> **Quoted passage**:
* * * * * * * * *
The days have long ago begun to bleed together.
The landmarks mentioned in my Handbook no longer bear any significance; they are merely items to be checked off a list, the last obstacles to be overcome on our long trek to Katahdin.
I read "East Branch of Pleasant River (1210') ford" and instead of thinking, "Ooh, water! Gosh, I want juice" before sobbing uncontrollably for twenty minutes, all I can see is that I have 67.5 miles left, and that I might have to get my feet wet.
"Little Boardman Mountain (1980') left 100 yards to summit" says to me that I've got 64.3 miles to go, and that I definitely won't be getting to see any rewarding views, nor gleaning any real sense of accomplishment, because there's no way, at this point, that I am going to hike that extra tenth.
"Crawford Pond (1270') sand beach." My stalwart companions. My friends. My backup singers. My partners in crime. The angels, and devils, on my shoulders. Storytellers. Jokesters. Only 62 miles to go, then we part ways forever.
"Cooper Brook Falls Lean-to (880') sleeps 6 (1956) swimming." I thought about staying there, once, before my sister's plans changed. She has to get to White House Landing early tomorrow to get a shuttle to Millinocket, where my parents are picking her up. Duty—or, more accurately, gainful employment—beckons. So we press on. 59.7 miles.
* * * * * * * * *
> **Try it**: According to the trail passage, how many people does the Cooper Brook Falls Lean-to sleep?

> **Stored data**:
* * * * * * * * *
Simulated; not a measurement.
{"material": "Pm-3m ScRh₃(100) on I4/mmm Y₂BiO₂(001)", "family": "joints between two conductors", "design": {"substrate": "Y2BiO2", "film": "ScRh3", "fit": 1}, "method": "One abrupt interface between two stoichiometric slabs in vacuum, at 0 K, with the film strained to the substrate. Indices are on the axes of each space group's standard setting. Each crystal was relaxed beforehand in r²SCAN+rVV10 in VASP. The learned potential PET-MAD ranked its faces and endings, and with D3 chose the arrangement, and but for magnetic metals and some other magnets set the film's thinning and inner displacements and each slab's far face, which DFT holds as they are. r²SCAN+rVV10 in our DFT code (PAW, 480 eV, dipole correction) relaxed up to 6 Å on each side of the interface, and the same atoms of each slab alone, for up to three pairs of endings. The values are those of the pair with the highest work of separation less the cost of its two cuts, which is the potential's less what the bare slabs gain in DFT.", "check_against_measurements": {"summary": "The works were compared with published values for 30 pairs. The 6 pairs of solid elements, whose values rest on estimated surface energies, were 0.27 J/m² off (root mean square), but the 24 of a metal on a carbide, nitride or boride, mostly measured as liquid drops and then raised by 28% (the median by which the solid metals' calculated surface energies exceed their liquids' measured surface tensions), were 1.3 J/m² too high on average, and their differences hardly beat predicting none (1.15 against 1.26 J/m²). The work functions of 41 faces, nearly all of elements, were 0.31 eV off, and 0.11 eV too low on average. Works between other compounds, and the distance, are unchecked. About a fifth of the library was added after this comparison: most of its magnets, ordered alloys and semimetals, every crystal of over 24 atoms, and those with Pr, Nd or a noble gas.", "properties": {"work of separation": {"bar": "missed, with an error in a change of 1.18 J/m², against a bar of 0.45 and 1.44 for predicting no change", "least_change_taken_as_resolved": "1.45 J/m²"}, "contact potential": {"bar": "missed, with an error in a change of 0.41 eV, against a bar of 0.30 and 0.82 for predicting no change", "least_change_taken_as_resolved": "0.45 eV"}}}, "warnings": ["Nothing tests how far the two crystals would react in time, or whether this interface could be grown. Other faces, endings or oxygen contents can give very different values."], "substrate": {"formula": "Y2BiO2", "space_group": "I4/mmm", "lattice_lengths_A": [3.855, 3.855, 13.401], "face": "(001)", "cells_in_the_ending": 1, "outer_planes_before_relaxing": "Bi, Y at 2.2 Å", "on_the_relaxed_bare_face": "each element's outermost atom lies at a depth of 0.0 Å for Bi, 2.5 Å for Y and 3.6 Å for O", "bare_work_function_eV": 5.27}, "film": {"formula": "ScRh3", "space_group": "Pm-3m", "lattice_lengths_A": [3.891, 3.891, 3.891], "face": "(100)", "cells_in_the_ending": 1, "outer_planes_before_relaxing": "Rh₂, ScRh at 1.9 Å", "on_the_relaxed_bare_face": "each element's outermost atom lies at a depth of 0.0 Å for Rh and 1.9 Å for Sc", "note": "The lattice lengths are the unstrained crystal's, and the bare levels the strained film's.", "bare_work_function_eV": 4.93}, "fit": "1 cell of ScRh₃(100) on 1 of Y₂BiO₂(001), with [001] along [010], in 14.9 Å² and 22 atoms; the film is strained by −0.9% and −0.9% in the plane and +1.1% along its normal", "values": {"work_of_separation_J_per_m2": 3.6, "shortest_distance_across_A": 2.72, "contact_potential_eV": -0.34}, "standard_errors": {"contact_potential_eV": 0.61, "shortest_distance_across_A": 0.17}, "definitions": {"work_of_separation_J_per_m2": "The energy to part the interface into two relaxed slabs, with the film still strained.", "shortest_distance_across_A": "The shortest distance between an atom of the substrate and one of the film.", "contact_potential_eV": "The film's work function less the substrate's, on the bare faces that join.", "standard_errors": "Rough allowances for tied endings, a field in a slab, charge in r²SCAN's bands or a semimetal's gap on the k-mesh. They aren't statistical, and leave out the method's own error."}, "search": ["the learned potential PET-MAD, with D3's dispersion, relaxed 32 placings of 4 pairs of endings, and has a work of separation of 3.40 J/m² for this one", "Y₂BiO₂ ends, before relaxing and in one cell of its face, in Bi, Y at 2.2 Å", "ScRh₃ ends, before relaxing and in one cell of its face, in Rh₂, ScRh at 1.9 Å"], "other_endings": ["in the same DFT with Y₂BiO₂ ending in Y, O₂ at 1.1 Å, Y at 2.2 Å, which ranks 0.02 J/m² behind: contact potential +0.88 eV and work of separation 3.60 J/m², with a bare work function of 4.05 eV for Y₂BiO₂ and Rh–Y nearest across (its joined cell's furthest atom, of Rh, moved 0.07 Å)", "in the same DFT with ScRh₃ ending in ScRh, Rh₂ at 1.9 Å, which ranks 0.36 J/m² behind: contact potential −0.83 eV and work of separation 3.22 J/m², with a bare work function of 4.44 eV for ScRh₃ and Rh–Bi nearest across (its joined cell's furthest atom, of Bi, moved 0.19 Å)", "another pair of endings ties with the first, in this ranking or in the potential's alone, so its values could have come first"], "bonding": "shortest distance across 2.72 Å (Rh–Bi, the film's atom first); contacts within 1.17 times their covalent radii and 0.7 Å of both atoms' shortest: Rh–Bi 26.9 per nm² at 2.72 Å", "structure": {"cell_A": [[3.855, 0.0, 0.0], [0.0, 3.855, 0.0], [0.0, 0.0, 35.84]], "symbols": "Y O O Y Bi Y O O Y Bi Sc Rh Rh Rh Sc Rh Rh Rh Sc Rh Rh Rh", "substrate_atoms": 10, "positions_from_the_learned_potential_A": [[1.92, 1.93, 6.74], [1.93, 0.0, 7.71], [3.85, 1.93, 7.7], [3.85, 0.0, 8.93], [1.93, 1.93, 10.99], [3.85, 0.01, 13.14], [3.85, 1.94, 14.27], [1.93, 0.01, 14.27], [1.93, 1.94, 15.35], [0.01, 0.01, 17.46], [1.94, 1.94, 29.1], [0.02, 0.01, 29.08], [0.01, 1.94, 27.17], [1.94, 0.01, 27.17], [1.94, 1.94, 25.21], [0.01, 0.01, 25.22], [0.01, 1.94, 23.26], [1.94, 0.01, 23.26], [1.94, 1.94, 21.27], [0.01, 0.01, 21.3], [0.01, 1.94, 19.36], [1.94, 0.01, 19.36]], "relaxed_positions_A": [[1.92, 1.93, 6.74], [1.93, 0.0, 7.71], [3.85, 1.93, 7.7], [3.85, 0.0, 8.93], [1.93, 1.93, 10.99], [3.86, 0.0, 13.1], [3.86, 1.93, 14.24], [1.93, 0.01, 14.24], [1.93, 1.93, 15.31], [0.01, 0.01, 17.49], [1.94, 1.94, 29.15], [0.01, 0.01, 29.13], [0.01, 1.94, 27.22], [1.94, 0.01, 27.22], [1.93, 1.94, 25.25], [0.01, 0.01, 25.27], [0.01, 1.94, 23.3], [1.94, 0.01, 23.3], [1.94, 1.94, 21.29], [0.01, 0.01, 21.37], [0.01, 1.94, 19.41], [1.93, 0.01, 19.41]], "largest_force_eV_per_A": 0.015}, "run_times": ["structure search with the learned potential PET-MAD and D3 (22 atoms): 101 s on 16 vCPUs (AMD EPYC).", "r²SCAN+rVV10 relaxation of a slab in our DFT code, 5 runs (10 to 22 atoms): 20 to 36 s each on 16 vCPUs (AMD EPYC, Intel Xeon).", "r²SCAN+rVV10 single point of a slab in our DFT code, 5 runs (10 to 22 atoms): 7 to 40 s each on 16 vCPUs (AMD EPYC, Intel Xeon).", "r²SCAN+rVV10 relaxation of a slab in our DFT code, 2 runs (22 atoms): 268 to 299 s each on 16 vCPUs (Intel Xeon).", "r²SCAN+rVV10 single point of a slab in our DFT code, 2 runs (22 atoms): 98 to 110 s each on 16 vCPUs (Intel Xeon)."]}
* * * * * * * * *
> **Task answer**: 6